Avoiding the issuance of notices until they are relevant for the consumer will enable this issue to addressed in the most cost effective way. ACB welcomes the initiative in S. 318 to protect both borrowers and servicers from the added costs of providing disclosures. As a practical matter, however, it would still be difficult for a lender/servicer is bound by an existing contract in both cases. For both transition period and the long run, economizing on cost by making the notices visible enough to be useful to the consumer and targeted enough to be manageable on the business in a highly competitive and thin margin market, even these optimal level costs will be borne by the consumer as market pricing adjusts. It is a shared goal that the consumer benefit from these costs be as large as possible.
It is not a trivial task to handle the real world process of notifying customers that price trends have made it worth their while to check whether a reappraisal can justify dropping their PMI. A system is needed to handle the entire process, from setting up the review cycle, ordering the appraisal, collecting the fee, recording the results, determining whether PMI can be canceled (which is not set be an absolutely inflexible pass/fail test at my institution), notifying the insurer of cancellation if that is the outcome, and adjusting the loan file accordingly.
Attached is the step by step work flow from my institution's procedures manual. As I indicated, my institution is willing to be flexible to help a good customer. If the appraisal produces a loan to current value ratio a fraction away from the target ratio, for a customer with a good payment history in a reasonably solid real estate submarket, we will often let the PMI be dropped to avoid the appraisal fee being wasted and having to go through the exercise all over again a year later. We can offer this flexibility as a portfolio lender. When we have sold the loan into the secondary market, as only the servicer we have to work under the investor's standards. This is why we have been eager to work with the GSEs.

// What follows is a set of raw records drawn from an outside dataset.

Relaxed structures from a DFT study of Sb substituting for Si at the Σ9 (221)[1-10] symmetric tilt grain boundary in fluorite CoSi2

They can include metastable forms and reference structures, such as a clean host or a free molecule. Learned potentials proposed many of the starting structures, and made any amorphous part.

A periodic cell (Co84SbSi167), relaxed in r2SCAN with the first 42 atoms held:
252
Lattice="11.276 0 0 0 11.276 0 0 0 24.9794" pbc="T T T"
Si 0.94 6.16 0.242
Si 4.698 6.16 0.242
Si 8.457 6.16 0.242
Co 2.819 4.987 0.597
Co 6.578 4.987 0.597
Co 10.336 4.987 0.597
Si 0.94 3.656 0.816
Si 4.698 3.656 0.816
Si 8.457 3.656 0.816
Si 2.819 9.243 1.074
Si 6.578 9.243 1.074
Si 10.336 9.243 1.074
Co 0.94 8.095 1.354
Co 4.698 8.095 1.354
Co 8.457 8.095 1.354
Si 2.819 6.859 1.876
Si 6.578 6.859 1.876
Si 10.336 6.859 1.876
Si 0.94 1.265 1.994
Si 4.698 1.265 1.994
Si 8.457 1.265 1.994
Si 0.94 6.903 22.986
Si 4.698 6.903 22.986
Si 8.457 6.903 22.986
Si 2.819 1.221 23.104
Si 6.578 1.221 23.104
Si 10.336 1.221 23.104
Co 0.94 2.457 23.626
Co 4.698 2.457 23.626
Co 8.457 2.457 23.626
Si 2.819 3.605 23.905
Si 6.578 3.605 23.905
Si 10.336 3.605 23.905
Si 0.94 9.294 24.164
Si 4.698 9.294 24.164
Si 8.457 9.294 24.164
Co 2.819 10.625 24.382
Co 6.578 10.625 24.382
Co 10.336 10.625 24.382
Si 0.94 0.522 24.738
Si 4.698 0.522 24.738
Si 8.457 0.522 24.738
Co 2.82 0.003 2.099
Co 6.578 0.003 2.102
Co 10.337 0.003 2.099
Si 2.82 4.383 2.746
Si 6.577 4.384 2.747
Si 10.336 4.383 2.746
Si 0.94 9.983 2.71
Si 4.699 9.983 2.712
Si 8.458 9.983 2.712
Co 0.94 3.136 3.105
Co 4.7 3.136 3.107
Co 8.456 3.136 3.107
Si 2.82 1.873 3.566
Si 6.579 1.871 3.571
Si 10.337 1.873 3.566
Si 0.94 7.495 3.609
Si 4.698 7.499 3.611
Si 8.457 7.499 3.612
Co 2.82 6.266 4.068
Co 6.578 6.269 4.069
Co 10.336 6.266 4.068
Si 2.821 10.659 4.404
Si 6.58 10.661 4.404
Si 10.339 10.659 4.404
Si 0.94 5.004 4.492
Si 4.7 5.004 4.492
Si 8.456 5.005 4.492
Co 0.943 9.406 4.872
Co 4.702 9.411 4.878
Co 8.459 9.411 4.878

As lenders, ACB members find that the driving force in most PMI cancellation request from customers is property price appreciation. The average loan life is less than the period required to bring the loan to original value below the termination threshold by regular amortization alone. Accordingly, ACB had been engaged in private sector efforts. Especially with Fannies Mae, to address this topic in a truly comprehensive way.
ACB again commends the Chairman and the Committee for raising the profile of a real consumer issue. ACB is deeply committed to resolving this issue to the satisfaction of the public and the Congress. We welcome continued Congressional oversight of the lending community's efforts to produce a private sector solution though the standards that actually go well beyond the situations covered in S.318. ACB recognizes that industry efforts must come to fruition very quickly. Legislation early in the Congress is always an option, and the industry approach, to qualify as a acceptable alternative, has to do more. The public deserves no less.
As indicated at various places in this statement, a number of
more technical issues are covered in an appendix. I would be happy to
address any questions that you may have. Thank for this opportunity to
offer our views on this important topic.